Brian Deese, a senior White House budget aide, will replace the outgoing John Podesta as a top adviser to President Obama with a special focus on implementing Obama's climate-change and energy agenda in his final two years.
The 36-year-old Deese is currently the deputy director of the White House Office of Management and Budget and previously served as deputy director of the National Economic Council.
"As a part of his new role, Deese will take over the climate and energy portfolio that Podesta has handled—which will be one of the President's top priorities for the remainder of his term," a White House official said of Deese.
Deese will coordinate the administration's efforts to negotiate a new international climate pact in Paris late this year, the White House said. Deese will accompany Obama and other top officials on their trip to India, the world's third-largest greenhouse-gas polluter, later this week.
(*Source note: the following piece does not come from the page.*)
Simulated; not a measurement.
{"formula": "Sc2S2IBr", "space_group": "Pmm2", "property": "band gap", "method": {"name": "HSE06, without phonons or spin–orbit coupling, but for the values that name the coupling", "program": "dft", "known_error": "In our tests on 150 semiconductors to which it gave 1 to 4 eV, HSE06 missed the measured gap by 0.3 eV on average, and was up to about 1 eV too narrow in ionic ones."}, "notes": ["HSE06's band edges were sought on its k-mesh, at points where the ground state's bands lie at or near their edges, and where its own levels pointed to a narrower gap. So a place that symmetry doesn't fix is usually taken from those bands, and is only rough.", "The change that spin–orbit coupling makes to the gap is from HSE06 made self-consistent with it.", "In our tests on 16 gaps under 4 eV, HSE06 with the coupling was 0.2 eV narrower than measured on average, and it can be 1 eV narrower in an ionic crystal.", "Coordinates of k are in the reciprocal axes of the conventional cell."], "structure": {"cell": {"a": 3.828, "b": 5.082, "c": 8.449}, "sites": [["Sc", "1a", 0, 0, 0], ["Sc", "1d", 0.5, 0.5, 0.2396], ["S", "1b", 0, 0.5, 0.0358], ["S", "1c", 0.5, 0, 0.2048], ["I", "1b", 0, 0.5, 0.4912], ["Br", "1c", 0.5, 0, 0.7801]], "relaxed_in": "r²SCAN+rVV10", "starting_structure": "a calculated one from the Open Quantum Materials Database"}, "values": {"band_gap_eV": 2.69, "gap_type": "indirect", "valence_top_at": "Γ", "conduction_bottom_at": "near k = (0.5, 0.08, 0.02)", "least_direct_gap_eV": 2.75, "least_direct_gap_at": "Γ", "band_gap_with_spin_orbit_eV": 2.56, "least_direct_gap_with_spin_orbit_eV": 2.62}, "ground_state": {"method": "r²SCAN+rVV10", "program": "dft", "energy_above_hull_meV_per_atom": 3, "band_gap_eV": 2.02, "band_gap_with_spin_orbit_eV": 1.91, "magnetic_order": "none"}, "run_times": {"this_property": ["HSE06 single point with band energies, 2 runs (6 atoms, bands at 2 k-points): 8 s (30 k-points) and 12 s (64 k-points) on 16 vCPUs (AMD EPYC).", "HSE06+SOC single point with band energies (6 atoms, 30 k-points, bands at 2 k-points): 44 s on 16 vCPUs (AMD EPYC).", "Together these used 17 vCPU-minutes."]}}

Podesta, a Democratic uber-strategist, is leaving the White House in February after a roughly yearlong push to implement and bolster Obama's second-term climate-change and energy plans.
Podesta is widely expected to play a major role in Hillary Clinton's likely presidential run.
A number of Obama's major environmental initiatives remained unfinished and face attacks from congressional Republicans, including Environmental Protection Agency carbon-emissions standards for power plants slated for completion this summer, and a new multiagency plan to cut leaks of the powerful greenhouse gas methane from oil and gas operations.